__SUPPLIED TEXT__

========================================================================

On 24-08-15 16:28, Tom de Vries wrote:
On 24-08-15 11:43, Jakub Jelinek wrote:
On Mon, Jul 28, 2014 at 11:21:53AM +0200, Tom de Vries wrote:
Jakub,
we're using expand_omp_for_static_chunk with a chunk_size of one to expand the
openacc loop construct.
This results in an inner and outer loop being generated, with the inner loop
having a trip count of one, which means that the inner loop can be simplified to
just the inner loop body. However, subsequent optimizations do not manage to do
this simplification.
This patch sets the loop exit condition to true if the chunk_size is one, to
ensure that the compiler will optimize away the inner loop.
OK for gomp4 branch?
Thanks,
- Tom
2014-07-25 Tom de Vries <t...@codesourcery.com>
* omp-low.c (expand_omp_for_static_chunk): Remove inner loop if
chunk_size is one.
If that is still the case on the trunk, the patch is ok for trunk after
retesting it. Please mention the PR tree-optimization/65468 in the
ChangeLog entry and make sure there is some runtime testcase that tests
that code path (both OpenMP and OpenACC one).
Committed attached patch to trunk.
I'll look into openacc testcase for trunk.
Committed as attached.
Thanks,
- Tom
Add libgomp.oacc-c-c++-common/vector-loop.c
2015-08-24 Tom de Vries <t...@codesourcery.com>
PR tree-optimization/65468
* testsuite/libgomp.oacc-c-c++-common/vector-loop.c: New test.
---
.../libgomp.oacc-c-c++-common/vector-loop.c | 33 ++++++++++++++++++++++
1 file changed, 33 insertions(+)

========================================================================

__PROBLEM__
Use the email thread about expand_omp_for_static_chunk to answer these questions.
(a) What trip count does the generated inner loop have?
(b) Which PR was to be mentioned in the ChangeLog entry?
(c) How many insertions are listed for the one changed file?

__GIVEN INFORMATION__
========================================================================

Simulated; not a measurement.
{"step": "C2H5* → CH3CH* + H*", "face": "CsCl-type RuSi(110)", "about": "Part of a network of reactions for the thermal atomic layer deposition of RuSi on itself. The slab was cut from the crystal at rev-vdW-DF2's lattice (a = 2.931 Å), and is 6.3 Å thick, with its lowest 50% of atoms held and Ru and Si outermost. In rev-vdW-DF2 it had the lowest surface energy of 8 endings of 5 low-index faces that aren't polar, each in its smallest cell, at chemical potentials midway between those of the film's equilibria with its two neighbouring solids. In rev-vdW-DF2's tests of this slab with Cl, CO and an adatom, a finer k-mesh than the energies' moved an energy of adsorption by up to 0.03 eV (1.5%), a wider cell (where the site was the same) by 0.02 eV (1.1%), and more held layers by 0.04 eV (2.2%), where the percentages are of those energies' mean size. The film is taken to be this form of the crystal, though it may grow in another, or be amorphous.", "method": "Plane-wave PAW DFT in our DFT code. rev-vdW-DF2 made the structures and vibrations, from starts that learned potentials proposed, and r²SCAN+rVV10, optB88-vdW and RPBE are single points on those structures. optB88-vdW is close kin to rev-vdW-DF2, so their agreement shows little, and RPBE has no dispersion, so it binds large fragments too weakly. A star marks what is adsorbed. Each fragment is alone in its cell on a clean face, where a film that grows is crowded and rough. Energies are electronic, with no zero-point energy unless they say so. The slab is Ru32Si32, with its lowest 32 atoms held, in a cell of 0.97 nm² by 22.5 Å, with a dipole correction. Its k-mesh is 2×2 shifted for structures and 3×3 for energies, which are extrapolated from a Gaussian smearing of 0.2 eV. Each energy had a search for lower electronic states. rev-vdW-DF2's also tested for a magnet, and the other methods have spin only where it found one. Reactants and products are each at their lowest found, and apart, from runs that aren't among those timed here. Atoms count as bonded within 1.22 times the sum of their covalent radii plus 0.1 Å, and hollows of different stacking aren't told apart.", "search": "The learned potential PET-MAD began 18 scans and 40 guesses with the bonds half made, and refined the lowest, which it also tried at 24 other places. Another learned potential climbed from 32 copies of the lowest tops. DFT tried 2 of the lowest paths, and a lower one may exist. Moves between sites and conformers are taken to be faster than the step. One calculator jumped between all these structures, which is the likely cause of any warning on its trajectory's energy.", "known_errors": ["Against 15 barriers of small molecules on Ru, Rh, Ir and NiAl, derived from measurements (three are those of functionals that match molecular beams, one of them RPBE), the mean absolute error was 0.41 eV (46% of the mean size) in rev-vdW-DF2, 0.50 (55%) in r²SCAN+rVV10, 0.35 (39%) in optB88-vdW and 0.16 (18%) in RPBE. On average rev-vdW-DF2 put the 7 from the gas 0.56 eV (77%) too low, the 5 splittings on the surface 0.29 eV (31%) too low and the 3 recombinations 0.28 eV (22%) too high. In rev-vdW-DF2, 29 differences between them of over 0.2 eV (0.87 on average) were 58% off, and 86% had the right sign. So rev-vdW-DF2 missed our pass mark (0.2 eV and 25%, with differences under 50% off and 85% right in sign). RPBE met it. Trends between faces are barely tested. No measured case had a halogen, a precursor or a large ligand, or was on Mo or a silicide.", "A random 162 steps were searched again on PET-MAD alone, about three times as hard and from another seed. In rev-vdW-DF2 its top was over 0.1 eV lower (about 14% of a typical barrier) in 24, and that much higher in 11. Only 10 of the lower ones were converged saddles that lead to the products, and those were at most 0.5 eV lower.", "As a test of the program alone, VASP made r²SCAN+rVV10 single points on the same structures for 83 steps of smaller fragments without spin. Its barriers differed from our DFT code's by a mean 0.003 eV (0.5% of their mean size), and by at most 0.01."], "outcome": "The top is a saddle that was converged on DFT's forces, with a negative curvature along its mode. DFT relaxations from its two sides gave the structures before and after it.", "top_above_the_reactants_eV": {"rev-vdW-DF2": 0.67, "r²SCAN+rVV10": 0.62, "optB88-vdW": 0.93, "RPBE": 1.05, "range": "0.43 eV, 53% of their mean size (0.31 eV without RPBE)"}, "reaction_energy_eV": {"rev-vdW-DF2": 0.38, "r²SCAN+rVV10": 0.33, "optB88-vdW": 0.61, "RPBE": 0.78, "range": "0.45 eV, 86% of their mean size (0.28 eV without RPBE)", "signs": "agree"}, "rates": {"about": "By transition-state theory, at kT/h over the highest in free energy of the top and the two sides, with no tunnelling, diffusion or count of equivalent paths. Where two fragments meet, a constant is per site, and is to be multiplied by both coverages. The adsorbate's atoms vibrate harmonically on a rigid slab, with imaginary modes and those under 50 cm⁻¹ raised to that, which understates the entropy of what is loosely bound.", "°C": [200, 300, 400], "forward": {"rev-vdW-DF2_zero_point_change_to_the_top_eV": -0.16, "rev-vdW-DF2_prefactor_over_the_top_at_300_°C_per_s": "1.1e+12", "log10_rate_constant_per_s": {"rev-vdW-DF2": [6.5, 7.5, 8.2], "r²SCAN+rVV10": [7.0, 7.9, 8.6], "optB88-vdW": [3.7, 5.2, 6.2], "RPBE": [2.5, 4.2, 5.4], "range": [4.5, 3.7, 3.2], "range_without_RPBE": [3.3, 2.7, 2.4]}}, "backward": {"rev-vdW-DF2_zero_point_change_to_the_top_eV": 0.02, "rev-vdW-DF2_prefactor_over_the_top_at_300_°C_per_s": "3.9e+12", "log10_rate_constant_per_s": {"rev-vdW-DF2": [9.2, 9.8, 10.2], "r²SCAN+rVV10": [9.2, 9.8, 10.2], "optB88-vdW": [8.9, 9.6, 10.0], "RPBE": [9.5, 10.1, 10.5], "range": [0.6, 0.5, 0.5], "range_without_RPBE": [0.3, 0.2, 0.2]}}}, "in_rev-vdW-DF2": {"apart": {"C2H5*": "C to 1 Si", "CH3CH*": "C to 2 Ru and 1 Si; H to 1 Ru", "H*": "H to 1 Ru"}, "along_the_path": {"before": {"eV_against_the_top_on_the_structures_mesh": -0.44, "parting_C1–H2_Å": 1.13, "bonded": "C to 1 Si"}, "top": {"eV_against_the_top_on_the_structures_mesh": 0.0, "parting_C1–H2_Å": 1.62, "bonded": "C to 2 Ru and 1 Si; H to 1 Ru (×2)"}, "after": {"eV_against_the_top_on_the_structures_mesh": -0.27, "parting_C1–H2_Å": 2.41, "bonded": "C to 2 Ru and 1 Si; H to 1 Ru (×2)"}}, "at_the_top": {"bonds_to_the_slab_Å": {"C1–Si(s)": [1.9], "C1–Ru(s)": [2.24, 2.47], "H2–Ru(s)": [1.64], "H3–Ru(s)": [1.96]}, "own_bonds_Å": {"C1–H3": 1.15, "C1–C4": 1.53, "C4–H5": 1.1, "C4–H6": 1.1, "C4–H7": 1.1}, "bader_charge_e": -0.8, "bader_charges_e": {"C1": -0.83, "H2": -0.04, "H3": -0.01, "C4": 0.05, "H5": 0.01, "H6": 0.01, "H7": 0.02}, "work_function_eV": {"clean": 5.14, "with_it": 4.66}, "d_band_centre_of_the_bonded_atoms_when_clean_eV": -1.33, "largest_move_of_a_slab_atom_Å": 0.2, "wavenumbers_cm-1": "763i 111 176 248 307 371 500 507 845 967 988 1036 1350 1389 1422 1432 1938 2354 2916 2989 2992", "structure_Å": "C1 0.00 0.00 1.41; H2 -0.23 1.59 1.59; H3 -1.08 -0.33 1.65; C4 0.70 -0.10 2.77; H5 0.17 0.48 3.54; H6 0.74 -1.15 3.09; H7 1.73 0.27 2.69; Si(s) 0.95 -0.87 0.01; Ru(s) -0.16 1.69 -0.05; Ru(s) -1.82 -0.65 -0.13"}}, "run_times": ["a search for a fragment's poses with the learned potential PET-MAD (71 atoms): 113 s on 16 vCPUs (AMD EPYC).", "a search for a step's saddles with the learned potential PET-MAD (71 atoms): 478 s on 16 vCPUs (Intel Xeon).", "rev-vdW-DF2 search for a saddle and its ends in our DFT code, with the learned potential PET-MAD choosing the steps (71 atoms): 253 s on 16 vCPUs (AMD EPYC).", "rev-vdW-DF2 relaxation of a slab in our DFT code (64 atoms): 22 s on 16 vCPUs (AMD EPYC).", "rev-vdW-DF2 single point on a slab in our DFT code, with a search for lower electronic states, 3 runs (64 to 71 atoms): 13 to 137 s each on 16 vCPUs (AMD EPYC).", "r²SCAN+rVV10 single point on a slab in our DFT code, with a search for lower electronic states, 2 runs (64 to 71 atoms): 57 to 405 s each on 16 vCPUs (AMD EPYC, Intel Xeon).", "optB88-vdW single point on a slab in our DFT code, with a search for lower electronic states, 2 runs (64 to 71 atoms): 25 to 91 s each on 16 vCPUs (AMD EPYC, Intel Xeon).", "RPBE single point on a slab in our DFT code, with a search for lower electronic states, 2 runs (64 to 71 atoms): 15 to 21 s each on 16 vCPUs (AMD EPYC).", "searches for saddles and their ends with a learned potential, and not DFT (71 atoms): 17 s on one shared H100.", "rev-vdW-DF2 force constants of an adsorbate by finite differences in our DFT code, 2 runs (71 atoms): 173 to 268 s each on 16 vCPUs (AMD EPYC, Intel Xeon)."]}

========================================================================

__EXERCISE OUTPUT__
(a) The generated inner loop has a trip count of one.
(b) The PR to be mentioned was tree-optimization/65468.
(c) There are 33 insertions listed.